While it is intuitive to think about how climate impacts the land surface, here we focus on how changes in the land surface influence the climate system. In particular, we focus on the effects of changing land surface properties associated with vegetation change. The effects on climate of changing vegetation vary depending on the location of the vegetation change.

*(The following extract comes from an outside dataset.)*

"Al", "Al", "Al", "Al", "Al", "Al", "Rh"], "cell": [[8.470856, -2.823619, 0.0], [2.823619, 8.470856, 0.0], [0.0, 0.0, 20.58118]], "positions": [[8.38277, 2.914515, 16.667771], [2.617067, 2.891573, 16.619807], [2.656481, 5.715329, 16.675496], [8.402729, -2.751919, 16.404095], [8.276034, 0.1421, 16.628644], [9.782619, 4.342485, 18.605109], [4.107847, 4.292087, 18.567825], [6.92097, 1.509343, 18.622559], [1.226908, 1.495375, 18.578982], [9.749058, 1.495626, 18.653292], [8.35037, -2.744965, 0.037185], [8.325444, 0.074467, 0.038818], [8.353178, 2.922776, 0.026705], [2.688691, 2.889239, 0.029935], [2.721582, 5.713666, 0.018597], [1.276952, 1.471621, 2.048874], [9.775918, 1.47032, 1.95953], [9.804994, 4.322312, 2.031066], [4.144164, 4.278274, 2.042666], [6.940731, 1.502539, 2.038261], [2.703057, 2.872894, 3.957152], [2.722184, 5.668958, 3.920864], [5.600196, 2.87073, 4.232503], [8.365509, 0.118137, 3.971598], [8.436852, 2.885172, 3.918752], [3.391116, 6.47687, 14.26428], [8.659842, -0.7819, 14.111199], [7.654907, 3.039351, 14.157054], [10.011873, 1.535801, 14.487645], [3.761707, 2.497956, 14.23363], [8.062452, 1.108295, 12.235212], [1.891797, 2.243518, 12.172738], [9.755429, 3.302, 12.242083], [3.497045, 4.474555, 12.283584], [5.7479, 2.782242, 12.183682], [10.005377, 1.367399, 10.243719], [3.805776, 2.487102, 10.235977], [3.237967, 6.44157, 10.266061], [8.28694, -0.896152, 10.28904], [7.752115, 3.085042, 10.266544], [3.473599, 4.476216, 8.245231], [8.570723, -2.865216, 8.34164], [8.03581, 1.100249, 8.263849], [1.787124, 2.25248, 8.257448], [9.721266, 3.340219, 8.254043], [8.263709, -0.916508, 6.36857], [7.673668, 3.103472, 6.380708], [9.937038, 1.406057, 6.071583], [3.781979, 2.482222, 6.34115], [3.244962, 6.50536, 6.336509], [2.702181, 0.075096, 16.703919], [8.236975, 5.680358, 16.753629], [5.417911, 0.150337, 16.812136], [5.538788, 2.918038, 16.387422], [5.457986, 5.771678, 16.615336], [4.076598, 1.543305, 18.630811], [6.933528, -1.355088, 18.621967], [4.098217, 7.152558, 18.612301], [6.878824, 4.283204, 18.605208], [4.093995, -1.344984, 18.700744], [5.518922, 2.899398, 0.030307], [5.501847, 5.712475, 0.025827], [2.69826, 0.101706, 0.029846], [8.348228, 5.702815, 0.046181], [5.538003, 0.076803, 0.042402], [6.925329, 4.295158, 2.045357], [4.125035, -1.35435, 1.959722], [4.157485, 1.501052, 2.03666], [6.965334, -1.369554, 2.055169], [4.115619, 7.145981, 2.02897], [8.347927, 5.693936, 3.959708], [5.540272, 0.014292, 3.925611], [-0.049148, 0.051194, 4.227323], [5.544497, 5.758034, 3.967992], [2.785607, 0.055003, 3.916538], [6.01384, 0.951753, 14.238587], [5.482203, 4.692301, 14.196647], [2.132819, 0.2555, 14.151721], [4.168592, -1.479823, 14.509099], [9.49282, 4.933664, 14.318617], [5.25172, 6.729177, 12.248005], [7.461401, 5.042051, 12.281336], [4.110886, 0.503063, 12.258201], [6.349595, -1.230206, 12.485245], [0.146775, -0.077967, 12.225219], [4.383955, -1.449595, 10.293861], [9.426508, 5.31659, 10.297378], [6.077227, 0.772401, 10.286579], [5.474353, 4.778579, 10.267115], [2.112394, 0.248299, 10.260032], [6.298888, -1.180229, 8.261393], [5.757466, 2.776233, 8.339424], [5.226727, 6.754358, 8.268699], [7.447501, 5.081973, 8.267136], [4.081727, 0.498021, 8.250408], [5.450256, 4.733352, 6.375636], [2.024825, 0.280107, 6.379148], [4.296067, -1.4169, 6.066909], [9.432963, 5.305788, 6.334534], [6.069499, 0.851531, 6.335468], [6.582571, -1.262466, 15.201087]]}}], "run_times": ["r²SCAN equation of state in the DFT code (1 atoms): 5 s on 16 vCPUs (AMD EPYC).", "vibrations with the learned potential PET-OMat (108 atoms): 67 s on 16 vCPUs (Intel Xeon).", "search for sites, and vibrations, with the learned potential PET-OMat, 4 runs (88 to 108 atoms): 125 to 248 s each on 16 vCPUs (AMD EPYC, Intel Xeon).", "r²SCAN relaxation, 14 runs (88 to 108 atoms): 35 to 1,435 s each on 16 vCPUs (AMD EPYC, Intel Xeon).", "search for the boundary's structure with the learned potential PET-OMat, 3 runs (88 to 100 atoms): 37 to 52 s each on 16 vCPUs (Intel Xeon)."]}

For example, tropical forests have high rates of transpiration, and thus high rates of evaporative cooling; tropical deforestation reduces this evaporative cooling effect, leading to warming at the surface (Bonan 2008b). Increasing tree cover in the midlatitudes has been shown to alter climate locally by warming and reducing cloud cover (Swann et al. 2012; Laguë and Swann 2016). Changes in vegetation at high latitudes can modify surface temperatures through both surface albedo and atmospheric water vapor changes (Bonan 2008b; Swann et al. 2010). The effects of historical land-use and land-cover change have been shown to impact near-surface air temperatures and energy fluxes (Pitman et al. 2009; de Noblet-Ducoudré et al. 2012), while future land use has been proposed as a potential method of mitigating anthropogenic climate change (Canadell and Raupach 2008). In addition to directly influencing surface fluxes and temperature, interactions between vegetation change and the atmosphere can drive atmospheric feedbacks and global-scale teleconnections, which further influence surface climate, both locally and remotely (Bonan 2008b; Swann et al. 2012; Laguë and Swann 2016; Kooperman et al. 2018).

Vegetation change has been observed to drive changes in surface energy fluxes across a range of biomes (Lee et al. 2011). In addition to observational studies, much of our understanding of land–atmosphere coupling and vegetation–climate feedbacks comes from models of Earth’s land–atmosphere–ocean–sea ice system. Land surface models represent the biogeophysical coupling between the land and atmosphere through fluxes of momentum, energy, and water, which are in turn modulated by the land surface albedo, rates of evapotranspiration, and aerodynamic surface roughness. The climate at the land surface is determined both by the background regional climate and by the characteristics of the local land surface; changes in individual land surface properties each have a different impact on surface temperature and energy fluxes. Albedo directly controls the amount of solar energy absorbed by the surface; aerodynamic roughness controls the efficiency of turbulent energy exchange with the atmosphere; and the resistance to evapotranspiration controls how much water can move from the land surface to the atmosphere. Changes in vegetation modify each of these surface properties in different ways, and changes in different properties of the land surface drive changes in the surface energy budget and surface temperatures. Through these changes in energy fluxes, the land can drive changes in the atmosphere, ranging from small local changes in air temperatures or cloud cover to large, global-scale changes in circulation (Devaraju et al. 2018).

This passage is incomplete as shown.